It is important that any rational analysis of the post independence era critically examines the true nature of the construction of the state. I had an interesting encounter last Friday when I met four Zimbabwean gentlemen who have been reading my weekly column on New Zimbabwe.com. They expressed concern about the future of Zimbabwe. We shared our insights into the complex subject but what was striking was that they were all convinced that the remedy to the Zimbabwean problem was the removal of President Mugabe and not any change of values. After the encounter, I began to appreciate the importance of unpacking the role of a leader and the governed in nation building.
Most post-colonial states inherited colonial administrative machinery that was never meant to serve the interests of all the citizens and one of the key features of a colonial system was the investment in ensuring that citizens feared the state and they were kept ignorant of how the state functioned and how to make it accountable to the majority.
It is evident that President Mugabe has consistently positioned himself as a protector of the poor and a custodian of national values without attempting to define the kind of political morality that should underpin a progressive nation. I gave a simple example to the Zimbabwean gentlemen that I met to explain my take on one of the enduring African problems in relation to the role of the state in nation building.
I said that if one assumes a hypothetical country with five citizens who are tasked with creating their own state and how they should be governed, the key issue for such people is to determine their values before even deciding who of them should lead. The construction of a state in a Republican dispensation is that the people are sovereign and a leader should, therefore, emerge among the five citizens on the basis that anyone of the five can be at the top.
Unlike the private sector where business leaders are not elected, political leaders must emerge from the citizens. In this vein, the five citizens would then agree that they should set up a government to handle their affairs and they would finance the government from their own sweat through taxes. Accordingly, one of the five would emerge as a leader while the other four citizens carry on with their activities that they pursue in their own self interest while conscious of their obligations to the collective.

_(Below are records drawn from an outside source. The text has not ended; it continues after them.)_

# Neural-network predictions for real and hypothetical materials (not first-principles results)

1. Lu₂Be₄B₄H₂₂C₁₉O₁₅ (C2): ML-r²SCAN+rVV10 effective mass of a hole (m*h) 5.7 m_e
2. film of cubic NbN(100) on cubic BAs(110), coincidence cell 3: ML-r²SCAN+rVV10 with HSE06 band edges (remark: this method failed a lab check) n-type barrier height 1.57 eV
3. film of tetragonal Sn(110) on cubic FeSi(100): ML-r²SCAN+rVV10 with HSE06 band edges (remark: this method failed a lab check) n-type barrier height 0.75 eV
4. a-Al₂O₃ with a Pt₃Cu metal gate: ML-r2SCAN (remark: a learned potential made the glass) unrelaxed Wad 1.35 J m⁻²
5. ordered Ga₀.₇₅In₀.₂₅ (Pm3̄n), (2 1 0) face: ML-r2SCAN γ_surf 0.44 J m⁻²
6. BaSO₄(001) (baryte structure) with a Hf(0001) overlayer: ML-r²SCAN+rVV10 with HSE06 band edges n-type barrier height 2.82 eV
7. amorphous 78BaO·22TiO₂: ML-r²SCAN with HSE06's shift (remark: a learned potential made the glass; this method failed a lab check) estimated band gap energy by the Tauc method 4.16 eV
8. interface of GaSb with InAsSb (Sb fraction 0.25) on In₀.₂₅Al₀.₇₅Sb(001): ML-HSE06+SOC (remark: this method failed a lab check) valence band lineup (first layer measured from the second layer) 0.38 eV
9. Na₂TiF₅ (P2₁/c): ML-r²SCAN+rVV10 heat of formation -3.40 eV atom⁻¹
10. interface of InP with In₀.₅₆₂₅Al₀.₄₃₇₅As₀.₃₇₅P₀.₆₂₅ on In₀.₇₅Al₀.₂₅As(001): ML-HSE06+SOC (remark: this method failed a lab check) valence band lineup (first layer measured from the second layer) -0.05 eV
11. CrF4 (Fdd2): ML-r2SCAN effective mass of a hole (m*h) 19.4 m_e
12. amorphous Ag₄₃Sb₅₇: ML-r²SCAN+rVV10 (remark: a learned potential made the glass) Young's modulus 41.0 GPa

A leader who emerges from such construction is humbled by the fact that his source of legitimacy and power is the surrender by the other four citizens of their power to him to preside over the affairs of the state on their behalf and on none other. Such a leader is not expected to use the state to do the things that citizens can do for themselves.
However, when a leader discovers that all able bodied and potential tax payers would rather sell their productive time to other nations, he will know that he has failed to administer his oath of office. Equally, if the leader ends up constructing a reality where the state ends up displacing citizens in engaging in economic activities, then you know a Tsunami or rather a Tsugabe has occurred.
The reason communist experiments were monumental disasters was that they were premised on a logic that is contrary to the sovereignty principle. No state can create its own legitimacy in a vacuum or in the abstract as many states in Africa have tried to do in the mistaken belief that the state can be more trustworthy than citizens who should inform it. Many of the governments end up pursuing policies and programs that serve to undermine the very financiers (taxpayers) of the state that they need for sustenance. What is interesting is that more blacks have chosen to pay taxes to foreign countries under Mugabe’s watch than under colonialism. Equally, while blacks (Mugabe’s natural constituency) are voting with their feet, whites are not only staying put but are coming back to entrench their interests.
With unemployment at about 80%, it means that only 20% of the working population has to generate enough resources to feed the entire country. Is this sustainable? Any leader who has failed to meet the expectations of the people who surrender their power to him/her should ordinarily resign in the national interest. Imagine the four citizens who trusted one of them to lead them in my imaginary nation end up being afraid of their leader to the extent that they resign into believing that they are not competent to take him out and he is indispensable.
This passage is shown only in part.